Time Machine Investing

So quite a few years have gone by now since I started investing, and I often wonder what I would do differently if given the chance.

The first thing, would have been to avoid investing in individual stocks right off the bat. Trying to forgive the movements of individual stocks is something that takes practice and knowledge. Even with that knowledge it is still quite difficult to master the game of trading individual stocks. I would definitely have started out with a simple index fund or exchange traded fund if I was starting over again.

Secondly, I would have learned how to use stop-orders and trailing stops immediately to keep my losses to a minimum. For all the new investors reading this I can not stress the importance of learning how to use stop-orders and trailing stops to your advantage. When you start to take your own emotions out of your selling tactics you will find you make more successful trades. Investors who simply rely on themselves to sell stocks that are going down tend to freeze. They hold onto stocks way longer than they should have because of the belief that the stock has to ever come back up in price. The problem is the stock may never come back up and now you have your money tied up in a losing stock. However, if you have a set automatic selling trigger to cut your losses quickly; then you can reinvest that money in a stock that may be a potential winner instead of a loser.
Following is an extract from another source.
DFT results

At the r2SCAN+D3(BJ) level, a neutral I-on-S antisite defect (I_S) (site 1 of 2) in ZrS2I2 (No. 12) (30-atom cell) shows a net spin magnetisation per cell of 1 μB and a maximum local spin moment of 0.469 μB.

Lastly, I would have controlled my own personal greed much better then I did originally. When I first entered the stock market I wanted that big quick payoff, and then I quickly discovered those big quick payoffs are far and few between. Smaller stable trades pay off in the long run much better than swinging for the fines with every trade. Investors who invest too much money in any one stock will actually suffer a huge loss that may potentially wipe out months of profits.